Johnson, the chief of course, and his crew worked throughout Monday night to get the course ready for Tuesday’s training. On Sunday, there was nearly two and half feet of snow that needed to be cleared to get the course in shape.
“They did an amazing job of getting all the snow off the track,” American Marco Sullivan said. “I think they been have out there the last two days consecutively with the snow cats. It was great. It should just get better and better as the week goes on and the snow gets harder.”
Despite solid course conditions, one problem on Tuesday were high winds that greeted racers. American Ted Ligety was one of the skiers flagged to slow down before the Golden Eagle Jump because of strong winds.
“(The course) is in great shape, but it was just touchy with the winds,” Ligety said. “It was windy the whole way down. They had to flag me before Golden Eagle, so I wouldn’t go launching down that. There was a big head wind there. It was sketchy the whole way down.”
Another aspect of Tuesday’s downhill training that received extra attention were the jumps. The skiers went airborne for longer than expected, and one racer even complained to event officials after the training session that the jumps were too big.

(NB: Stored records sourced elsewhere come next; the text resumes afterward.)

Computed values

a learned potential, on a structure that the potential relaxed and DFT didn't gives CuMn5Sb3 [P6_3/mcm, hexagonal] a volume after relaxation with a machine-learning interatomic potential instead of DFT of 16.93 Å3/atom, a formation energy from a machine-learning potential on its own relaxed structure without DFT relaxation of 0.035 eV atom⁻¹ and a ΔE_MLIP vs. competing phases (MLIP-relaxed, not DFT-relaxed) of 141 meV/atom.
a learned potential, on a structure that the potential relaxed and DFT didn't gives Ge2IrMn2 [Pmma, orthorhombic] a volume after relaxation with a machine-learning interatomic potential instead of DFT of 15.13 Å3/atom, a formation energy from a machine-learning potential on its own relaxed structure without DFT relaxation of -0.200 eV atom⁻¹ and a ΔE_MLIP vs. competing phases (MLIP-relaxed, not DFT-relaxed) of 84 meV/atom.
a learned potential, on a structure that the potential relaxed and DFT didn't gives magnesium monoxide [Fm-3m, cubic] a volume after relaxation with a machine-learning interatomic potential instead of DFT of 9.16 Å3/atom, a formation energy from a machine-learning potential on its own relaxed structure without DFT relaxation of -3.124 eV atom⁻¹ and a ΔE_MLIP vs. competing phases (MLIP-relaxed, not DFT-relaxed) of -1609 meV/atom. Experimentally, it has a volume of 9.33 Å³/atom (diffraction) and a formation enthalpy of -601.7 kJ/mol, or -3.118 eV/atom (NaCl type, 298 K).
a learned potential, on a structure that the potential relaxed and DFT didn't gives DyLi3S3 [P6_3/mmc, hexagonal] a volume after relaxation with a machine-learning interatomic potential instead of DFT of 20.59 Å3/atom, a formation energy from a machine-learning potential on its own relaxed structure without DFT relaxation of -1.702 eV atom⁻¹ and a ΔE_MLIP vs. competing phases (MLIP-relaxed, not DFT-relaxed) of 178 meV/atom.
a learned potential, on a structure that the potential relaxed and DFT didn't gives Be2NaNbO5 [R3m, rhombohedral] a volume after relaxation with a machine-learning interatomic potential instead of DFT of 9.94 Å3/atom, a formation energy from a machine-learning potential on its own relaxed structure without DFT relaxation of -2.788 eV atom⁻¹ and a ΔE_MLIP vs. competing phases (MLIP-relaxed, not DFT-relaxed) of 126 meV/atom.
a learned potential, on a structure that the potential relaxed and DFT didn't gives C2LiMoSc2 [P6_3/mmc, hexagonal] a volume after relaxation with a machine-learning interatomic potential instead of DFT of 15.26 Å3/atom, a formation energy from a machine-learning potential on its own relaxed structure without DFT relaxation of -0.338 eV atom⁻¹ and a ΔE_MLIP vs. competing phases (MLIP-relaxed, not DFT-relaxed) of 119 meV/atom.
a learned potential, on a structure that the potential relaxed and DFT didn't predicts that BiRhSe3 [R3c, rhombohedral] has a volume after relaxation with a machine-learning interatomic potential instead of DFT of 22.52 Å3/atom, a formation energy from a machine-learning potential on its own relaxed structure without DFT relaxation of -0.267 eV atom⁻¹ and a ΔE_MLIP vs. competing phases (MLIP-relaxed, not DFT-relaxed) of 168 meV/atom.
a learned potential, on a structure that the potential relaxed and DFT didn't gives NaO5TiV [Pmn2_1, orthorhombic] a volume after relaxation with a machine-learning interatomic potential instead of DFT of 12.39 Å3/atom, a formation energy from a machine-learning potential on its own relaxed structure without DFT relaxation of -2.676 eV atom⁻¹ and a ΔE_MLIP vs. competing phases (MLIP-relaxed, not DFT-relaxed) of 52 meV/atom.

“Beaver Creek is full-on,” Sullivan said. “There are multiple jumps where you are flying over 100 hundred feet. You have to definitely be on the front of your boots, charging, looking for speed, and have your full concentration.”

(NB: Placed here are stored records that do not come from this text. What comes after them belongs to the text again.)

DFT results

[r²SCAN+rVV10] ScBiAs2Se4Te2 (#8) (remark: doubtful: it includes the strain energy of another functional's geometry): alloy formation enthalpy from the Cm parent compounds ScAs3Se4Te2 and ScBi3Se4Te2 = -0.202 meV atom⁻¹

ZrVSi₂ in Pmmm, no. 47, same cell size and shape as ZrHfSi₂ | DFT-PBE | net spin moment: 0.1 μ_B/atom
CuCo in P-3m1, on the lattice of RhCo | PW91 | net spin moment: 0.0 μ_B/atom
HfVSe₄, freestanding sheet | DFT-PBE | net spin moment: 0.0 μ_B/atom
Co₂Ag₃Cu₁₁ in P3m1, no. 156, ε = -2.4% along [0001], all other strain components zero | DFT (LDA) | net spin moment: 0.2 μ_B/atom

Fifteen American skiers took on the Birds of Prey course during Tuesday’s downhill training. It was clear the red, white and blue clad bunch had a little extra hop in their step. Birds of Prey is the only World Cup race on American snow.

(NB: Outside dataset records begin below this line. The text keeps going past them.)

With PBE, we obtain for Ag2TaNbO6 (R3) a hole mass (harmonic mean over directions) of 1.846 m_e, a shear modulus (Hill average) of 35.55 GPa, a Young's modulus (Hill average) of 98.20 GPa, an elastic constant C11 of 201.2 GPa and an elastic constant C12 of 112.6 GPa.
Calculations on PbSnO2 (P4mm) (uniaxially strained by +2% along [001]) with PBE+D3 yield a hole mass (harmonic mean over directions) of 1.958 m_e, an energy relative to the unstrained cell of 0.528 meV/atom and a uniaxial stress, positive in tension of 0.409 GPa.
Calculations on GeSiS4 (I-4) (+1% isotropic strain within the (001) plane) with PBEsol (remark: doubtful) yield a hole mass (harmonic mean over directions) of 1.113 m_e.
Calculations on Zr2Br5Cl3 (P1) with GLLB-SC (remark: doubtful) yield a hole mass (harmonic mean over directions) of 1.743 m_e.
With PBEsol, we obtain for Hf3ZrO8 (P-43m) a hole mass (harmonic mean over directions) of 1.730 m_e.
With LDA, we obtain for CdSn3O4 (P4mm) (remark: doubtful) a hole mass (harmonic mean over directions) of 0.903 m_e.
In the lab, AlN (P63mc) shows a shear modulus of 128 GPa (isotropic average), a Young's modulus of 300 GPa (technical ceramic, density 3.0 g/cm3), a C11 of 411 GPa (wurtzite, single crystal, Brillouin scattering) and a C12 of 140 GPa (hexagonal, single crystal, extracted by fitting measured SAW data, surface acoustic wave velocities). With rev-vdW-DF2, we obtain for AlN (aluminium nitride) a hole mass (harmonic mean over directions) of 0.697 m_e, a shear modulus (Hill average) of 122.6 GPa, a Young's modulus (Hill average) of 304.9 GPa, an elastic constant C11 of 381.5 GPa and an elastic constant C12 of 131.9 GPa.
With PBEsol, we obtain for ZnSiO3 (Cm) (remark: doubtful) a hole mass (harmonic mean over directions) of 1.446 m_e.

With HSE06+D3, we obtain for fluorine (F) (Cmce, #64) a longest distance from F to its first shell of neighbours of 1.389 Å.
Calculations on tetrafluoromethane (CF<sub>4</sub>) (C2/c, #15) (at 2 GPa) with r2SCAN+D3(BJ) yield a longest distance from F to its first shell of neighbours of 1.323 Å and a change in volume of -14.11 %.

crystal & system & functional & remark & supercell dipole moment change due to adsorption, positive when the positive end points to the vacuum [e Å] & ΔZPE for adsorption [eV] & harmonic ΔS of adsorption at 250 °C and 1 bar [J/(mol K)] \\
\hline
methylated amorphous SiO2 (a model of SiOCH), with 2.8 Si-CH3 and 1.4 OH per nm² & Co(CO)3(NO) adsorbed, 1.45 nm² cell & r2SCAN+rVV10 & one patch of a glass that a learned potential made; the slab may have a lower form & -0.05 & 0.02 & -170 \\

The Americans aren’t just excited to be in Beaver Creek. They are looking to be on the medal stand.
“It’s one of the top three races Americans want to win,” Sullivan said. “The whole team prepares for this.”
“There is always a good crowd that comes out here ever year,” Ligety added. “That’s always a lot more fun. It definitely motivates you more when there is a crowd out here with an American bias.”
Team Canada gets ready
It’s hard to blame team Canada from looking ahead just a little bit. In only 14 short months, Vancouver, British Columbia, will host the 2010 Winter Olympics. Eric Guay is excited for the event, but he is doing his best to stay focused on the next task.
“We want, for sure, to keep progressing toward the Olympics, but I’m just trying to keep that out of my mind now, work on the things at hand,” Guay said. “Obviously, I’ve got this run down. I’m working on the little things I talked about just now, and try to be competitive on race day. Hopefully, if I do that every training, I’ll be ready on race day and then the Olympics.”
Winter weather approaches
Balmy weather greeted the skiers for Tuesday’s downhill training, but race officials warned team captains of a snowstorm predicted to hit the area with as much as five inches of snow overnight. More snow flurries are expected throughout the day on Wednesday, with the possibility of canceling today’s training at 11 a.m. if the course isn’t in race condition.
Bode Miller, notoriously fickle with the media, spent a good 5-10 minutes speaking with about a dozen reporters after his training run. The crowd surrounding Miller continued to push toward a security fence to hear him speak, nearly crushing one poor reporter trapped in the center of the commotion.
When Miller left the media area, one reporter guessed it was the most time he’s spent talking to the media in more than three years.